Daniel Ricciardo also showed superb pace. After starting 11th following a 5-place grid drop, he quickly worked his way through the midfield runners and found himself in P6 by lap 5. 

He needed to bide his time but eventually made passes on both Vettel and Bottas to climb up to P4. The Australian finished just 0.4s behind Raikkonen and 5.2s adrift of race winner Hamilton. If Ricciardo had started in a normal grid position, he could well have won. 

Both Ricciardo and Verstappen did an excellent job yesterday with a car that it was kinder on its tyres in comparison to Ferrari and Mercedes. A possible 1-2 was there if everything had gone smoothly. 

Sauber’s remarkable surge 

Who could have predicted this? At the opening round at Albert Park in March, Marcus Ericsson and Charles Leclerc qualified 17th and 18th and a long season seemed to be in store for the team once again.  

Yet, they’ve improved the car significantly as the year has progressed and in Brazil, they headed the midfield on Saturday and Sunday.  

Ericsson beat Leclerc in qualifying as they qualified P7 and P8; P6 and P7 following Ricciardo’s penalty.  

Unfortunately, car damage ended the Swede’s race early and he deserved better after a superb performance in qualifying. 

Leclerc was the sole representative for the Swiss-based team and he drove a brilliant, mature race to come home in P7. The young superstar from Monaco finished 7.1s in front of Haas’ Romain Grosjean.  

It underlines the incredible rate of development from everyone at the Sauber factory. Their rapid rise is one of the great stories of this year.  

Team-mate tussles, tension and plenty of controversies 

Leaving aside the biggest talking point of the weekend, there were plenty of other incidents on Saturday and Sunday. 

It all started in Q2 when Hamilton and Vettel were involved in controversial incidents.  

As Sergey Sirotkin blasted around turn 11 at speed, he came across a slow Lewis Hamilton. A late move from Hamilton almost caused a big accident but both drivers got away with it. The stewards decided not to investigate as they were both on an out-lap.  

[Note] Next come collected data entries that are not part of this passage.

First-principles data

MoPt₄ (I4/mmm) / PBEsol+D3(BJ)-ATM / formation energy: -0.22 eV per atom
ordered In₀.₄Ga₀.₂Al₀.₄Sb (I-4m2) / mBEEF / hole mass (harmonic mean over directions): 0.097 m_e
IrSb₂ (Fm-3m) / GGA-PBEsol / volume: 22.0 Å³ per atom
GaVSe4 (Pnc2) / r²SCAN (remark: doubtful: the average over energy may be far from the value at the Fermi level itself, and can even change the other way) / density of states within about 0.4 eV of the Fermi level: 0.535 states/eV per atom
Sc₆Te₂S (C2/m) / LDA / density of states within about 0.2 eV of the Fermi level: 0.799 states/eV per atom
Hf5CrN6 (C2/m) / GGA-PBEsol (remark: not the ground state) / density of states within about 0.4 eV of the Fermi level: 0.401 states/eV per atom / spin polarisation near the Fermi level: 12.70 % / shear modulus (Hill average): 156.0 GPa / Young's modulus (Hill average): 393.5 GPa / largest spin moment on one atom: 2.029 μB / Poisson's ratio (Hill average): 0.262
BaLaTi₂N₅ (P4/mmm) / WC / density of states within about 0.2 eV of the Fermi level: 0.609 states/eV per atom
ordered SnSe₀.₅Te₀.₅ (Cm) / r²SCAN+rVV10 / volume: 30.0 Å³ per atom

Sebastian Vettel got slapped with a 25,000 euro fine for breaking the scales after getting called to the weighbridge during Q2. The German was visibly angry with his hand gestures and broke the scales as he drove off. Just like Hamilton, he probably got away lightly with it.  

In the race, there were some tasty intra-team battles and plenty of swearing, too. 

On lap 2, the Renaults of Hulkenberg and Sainz tussled extremely hard through the twisty middle sector all the way to Juncao – and there was slight contact as they headed towards that famous corner. 

Brendon Hartley and Pierre Gasly provided most of the drama, however. Late in the race, the New Zealander caught his French team-mate. Hartley was on supersofts vs mediums for Gasly. There would be a lot of swearing on the radio as the team asked Pierre to let Brendon through. 

To Gasly: 

Driver swap turn four now, we need to do it. Stay in front of Sainz. 


I can’t they’re [censored] too close [Sainz as well as Hartley], can’t you see? 


Mate is he going to let me by? What the [censored]’s going on? Mate he’s holding me up so much. 

To Hartley: 

Use anti-deploy middle sector. Use anti-deploy middle sector. Get close to him. 


Mate I’m right up his [censored] [censored] 

Eventually, Gasly obeyed the orders and let his stablemate through on the penultimate lap. The tension has been bubbling at Toro Rosso in recent weeks and it exploded yesterday.  

Should Brazil be the last race of the season? 

After the security problems last year, things went smoothly for all the drivers and employees at the weekend.  

Now, the focus needs to shift on having the best possible finale to end the season – and Brazil fits the bill perfectly. 

Abu Dhabi tends to provide us with very processional, dull races. As previous events have shown, overtaking is extremely difficult and a lot of it is due to the layout.  

Interlagos gave us a cracking race on Sunday and showed F1 at its finest. The nature of the track and the short lap helps a lot. The Brazilian Grand Prix has regularly provided cracking races throughout the last 10 years.  

A track which gives us better racing should be chosen over a circuit which can pay more money to host the final Grand Prix of the year.